#### Task to carry out:
Line by line, return the data exactly as shown.

=== Section Start ===

DFT results

[WC] NiAlPb (space group F4̄3m, No. 216): DOS near EF (about ±0.2 eV) = 0.365 states/eV per atom, average band velocity magnitude at EF = 8.888 10⁵ m/s, shear modulus (VRH average) = 36.47 GPa, modulus of elasticity (Hill average) = 96.84 GPa, C11 = 154.8 GPa, C12 = 63.15 GPa
[SevenNet-l3i5+D3(BJ) (machine-learned potential)] AlLuO₃ (space group R3̄c, No. 167): average volume per atom = 12.5 Å^3/atom
[HSE06 hybrid DFT] NaSc₂BiO₆ (space group R3, No. 146): CBM effective mass = 0.70 m₀
[DFT (PBEsol)] L10 CoPt (space group P4/mmm), +1.12% shear strain between [100] and [001]: DOS near EF (about ±0.2 eV) = 1.099 states/eV per atom, average band velocity magnitude at EF = 3.845 10⁵ m/s, spin polarization near EF = -62.03 %, largest on-site spin moment = 1.800 μB, energy difference ΔE with respect to the unstrained lattice = 0.752 meV per atom, shearing stress = 1.688 GPa [experimental value: CoPt (P4/mmm): ordered moment 1.7 μB (for Co, on a powder)]
[HSE06 hybrid DFT] SiSe₂ (space group C2, No. 5): calculated band gap = 3.17 eV [experimental value: SiSe2 (phase not stated): band gap 2.4 eV]
[HSE03] FeIr₃ (space group I4/mmm, No. 139): average volume per atom = 13.8 Å^3/atom
[PBEsol+DMFT] Ag₂Li₂TiS₄ (space group I4̄2m, No. 121): maximum dynamically screened moment of a d shell in the paramagnetic state = 0.000 μB, largest instantaneous d-shell magnetic moment = 1.518 μB
[revTPSS] antiperovskite Co₄N: magnetization M = 1.28 μ_B/atom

=== Section End ===

#### Result of the task:
DFT results

[WC] NiAlPb (space group F4̄3m, No. 216): DOS near EF (about ±0.2 eV) = 0.365 states/eV per atom, average band velocity magnitude at EF = 8.888 10⁵ m/s, shear modulus (VRH average) = 36.47 GPa, modulus of elasticity (Hill average) = 96.84 GPa, C11 = 154.8 GPa, C12 = 63.15 GPa
[SevenNet-l3i5+D3(BJ) (machine-learned potential)] AlLuO₃ (space group R3̄c, No. 167): average volume per atom = 12.5 Å^3/atom
[HSE06 hybrid DFT] NaSc₂BiO₆ (space group R3, No. 146): CBM effective mass = 0.70 m₀
[DFT (PBEsol)] L10 CoPt (space group P4/mmm), +1.12% shear strain between [100] and [001]: DOS near EF (about ±0.2 eV) = 1.099 states/eV per atom, average band velocity magnitude at EF = 3.845 10⁵ m/s, spin polarization near EF = -62.03 %, largest on-site spin moment = 1.800 μB, energy difference ΔE with respect to the unstrained lattice = 0.752 meV per atom, shearing stress = 1.688 GPa [experimental value: CoPt (P4/mmm): ordered moment 1.7 μB (for Co, on a powder)]
[HSE06 hybrid DFT] SiSe₂ (space group C2, No. 5): calculated band gap = 3.17 eV [experimental value: SiSe2 (phase not stated): band gap 2.4 eV]
[HSE03] FeIr₃ (space group I4/mmm, No. 139): average volume per atom = 13.8 Å^3/atom
[PBEsol+DMFT] Ag₂Li₂TiS₄ (space group I4̄2m, No. 121): maximum dynamically screened moment of a d shell in the paramagnetic state = 0.000 μB, largest instantaneous d-shell magnetic moment = 1.518 μB
[revTPSS] antiperovskite Co₄N: magnetization M = 1.28 μ_B/atom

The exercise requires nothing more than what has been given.